Why does kafka producer take a broker endpoint when being initialized instead of the zk

If I have multiple brokers, which broker should my producer use? Do I need to manually switch the broker to balance the load? Also why does the consumer only need a zookeeper endpoint instead of a broker endpoint?
quick example from tutorial:
> bin/kafka-console-producer.sh --broker-list localhost:9092 --topic test
> bin/kafka-console-consumer.sh --zookeeper localhost:2181 --topic test --from-beginning
which broker should my producer use? Do I need to manually switch the broker to balance the load?
Kafka runs on cluster, meaning set of nodes, so while producing anything you need to tell him the LIST of brokers that you've configured for your application, below is a small note taken from their documentation.
“metadata.broker.list” defines where the Producer can find a one or more Brokers to determine the Leader for each topic. This does not need to be the full set of Brokers in your cluster but should include at least two in case the first Broker is not available. No need to worry about figuring out which Broker is the leader for the topic (and partition), the Producer knows how to connect to the Broker and ask for the meta data then connect to the correct Broker.
Hope this clear some of your confusion
Also why does the consumer only need a zookeeper endpoint instead of a
broker endpoint
This is not technically correct, as there are two types of APIs available, High level and Low level consumer.

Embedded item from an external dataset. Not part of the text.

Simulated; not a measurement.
{"formula": "LiTiMoO4", "space_group": "Cmcm", "property": "magnetic ordering temperature, exchange couplings and magnons", "method": {"name": "r²SCAN linear response, with a classical Monte Carlo", "program": "Our DFT code and UppASD 6.0.2", "known_error": "On insulators it came within a fifth of the measured ordering temperature for 10 of 16 in our first test, but within a quarter for only 3 of 11 in a second, where it gave 0.5 to 5 times the measured one."}, "notes": ["The spins are turned slightly, with all the electrons free to relax, and the energy is mapped on E = −Σ J e·e over pairs of unit vectors, so a positive J favours parallel spins.", "The magnons are from linear spin-wave theory without anisotropy.", "The response is on a k-mesh of 64 points, with 292 empty bands and a smearing of 0.05 eV.", "Moments on 4d and 5d elements, here Mo, often shrink when they're turned far, which this model leaves out. Of the insulators on which we first tested this response against measurement, only one had such spins.", "The response leaves out the U with which the crystal was relaxed.", "The Curie–Weiss temperature is much rougher than an ordering temperature, and can have the wrong sign where couplings compete.", "A coupling's neighbours are the number of such pairs that an atom of its first site has, on average.", "With the same couplings, quantum spins S would have mean-field and Curie–Weiss temperatures (S + 1)/S times as large as these classical ones.", "The remaining notes are on the crystal's structure and ground state.", "In r²SCAN+U, our DFT code puts Mo₂O₃, of which our lists have no measured sample, 0.2 eV per Mo below a mixture of Mo and MoO₂, with the metal at its fitted energy. VASP, whose U acts on other orbitals, puts it 0.1 eV above. So the energy of a reaction in which trivalent Mo changes its valence is unsure by a few tenths of an eV per Mo, which can bear on the energy above the hull.", "The gap in r²SCAN+U may be too narrow, but a U on Mo or W can also open a gap in a crystal that is really a metal.", "r²SCAN+U can choose the wrong magnetic order, or give one to a crystal that really has none."], "caution": "Some of these results are doubtful; see the notes after them.", "values": {"neel_temperature_K": 109, "mean_field_temperature_K": 588, "curie_weiss_temperature_K": -511, "model_keeps_the_order": true, "magnon_bandwidth_meV": 119, "fastest_magnon_speed_km_per_s": 56, "slowest_magnon_speed_km_per_s": 3.1, "mean_spins_with_what_they_induce_μB": {"Mo": 2.79}, "chief_couplings": [{"pair": "Mo–Mo", "distance_Å": 3.12, "neighbours": 2, "spins": "opposed", "J_meV": -68.3}, {"pair": "Mo–Mo", "distance_Å": 5.33, "neighbours": 4, "spins": "opposed", "J_meV": -0.9}, {"pair": "Mo–Mo", "distance_Å": 6.23, "neighbours": 2, "spins": "parallel", "J_meV": 6.0}]}, "structure": {"cell": {"a": 5.828, "b": 8.914, "c": 6.231}, "sites": [["Li", "4c", 0, 0.3401, 0.25], ["Ti", "4c", 0, 0.6508, 0.25], ["Mo", "4a", 0, 0, 0], ["O", "8f", 0, 0.2358, 0.5155], ["O", "8g", 0.2444, 0.512, 0.25]], "relaxed_in": "r²SCAN+U (U = 1.4 eV on Ti and 2.7 eV on Mo)", "starting_structure": "a calculated one from the Alexandria database"}, "ground_state": {"method": "r²SCAN+U", "program": "our DFT code", "energy_above_hull_meV_per_atom": 46, "magnetic_order": "antiferromagnetic"}, "notes_on_the_results": {"notes": ["In this calculation it is an insulator.", "All of one atom's couplings add up to: Mo +152 meV. In such a sum each counts as positive where it favours this order. The model fades them out between 7 and 14 Å, and each sum is of the faded ones, though the chief couplings are given whole. In the model, parallel spins lie 142 meV per spin above this order, with the structure held.", "In the model this order is stable against every small turn, so no spiral, canting or other order lies lower.", "In one direction its order has next to no stiffness, since its layers or chains are hardly coupled or since couplings cancel, and a lone layer or chain of such spins never quite orders. So the Monte Carlo's figure is only an estimate: the temperature at which the order spreads across the finite sample that was simulated, or across one of its layers. Whether and where the real crystal orders would depend on its anisotropy and on quantum fluctuations, which are left out.", "The remaining notes are on the crystal's structure and ground state.", "A U works against bonds between atoms of Mo or W, and favours moments in their place. In this crystal, atoms of Mo or W have moments, and their polyhedra share edges or faces. Not all such neighbours really bond. But if these do, their moments, their couplings and the gap may be false, and a form with shorter bonds may be more stable. An oxide may also seem much more stable than it is: of 36 with such moments, the U lowered the energy above the hull in 28, and by over 100 meV per atom in 11."]}, "run_times": {"this_property": ["Our DFT code, r²SCAN single point (28 atoms, 75 k-points, spin-polarised, light settings): 15 s on 16 vCPUs (Intel Xeon).", "Our DFT code, r²SCAN single point with exchange couplings (28 atoms, 64 k-points, spin-polarised): 9.7 min on 16 vCPUs (Intel Xeon).", "UppASD, classical Heisenberg Monte Carlo temperature scan with the model's ground state and spin waves (4 spins and 276 couplings per cell, supercells of some thousands of spins): 24 s on 16 vCPUs (AMD EPYC).", "Together these used 2.8 vCPU-hours."]}}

The high level consumer basically takes care of most of the thing like leader detection, threading issue, etc. but does not provide much control over messages which exactly the purpose of using the other alternatives Simple or Low level consumer, in which you will see that you need to provide the brokers, partition related details.
So Consumer need zookeeper end point only when you are going with the high level API, in case of using Simple you do need to provide other information
Kafka sets a single broker as the leader for each partition of each topic. The leader is responsible for handling both reads and writes to that partition. You cannot decide to read or write from a non-Leader broker.
So, what does it mean to provide a broker or list of brokers to the kafka-console-producer ? Well, the broker or brokers you provide on the command-line are just the first contact point for your producer. If the broker you list is not the leader for the topic/partition you need, your producer will get the current leader info (called "topic metadata" in kafka-speak) and reconnect to other brokers as necessary before sending writes. In fact, if your topic has multiple partitions it may even connect to several brokers in parallel (if the partition leaders are different brokers).
Second q: why does the consumer require a zookeeper list for connections instead of a broker list? The answer to that is that kafka consumers can operate in "groups" and zookeeper is used to coordinate those groups (how groups work is a larger issue, beyond the scope of this Q). Zookeeper also stores broker lists for topics, so the consumer can pull broker lists directly from zookeeper, making an additional --broker-list a bit redundant.
Kafka Producer API does not interact directly with Zookeeper. However, the High Level Consumer API connects to Zookeeper to fetch/update the partition offset information for each consumer. So, the consumer API would fail if it cannot connect to Zookeeper.
All above answers are correct in older versions of Kafka, but things have changed with arrival of Kafka 0.9.
Now there is no longer any direct interaction with zookeeper from either the producer or consumer. Another interesting things is with 0.9, Kafka has removed the dissimilarity between High-level and Low-level APIs, since both follows a uniformed consumer API.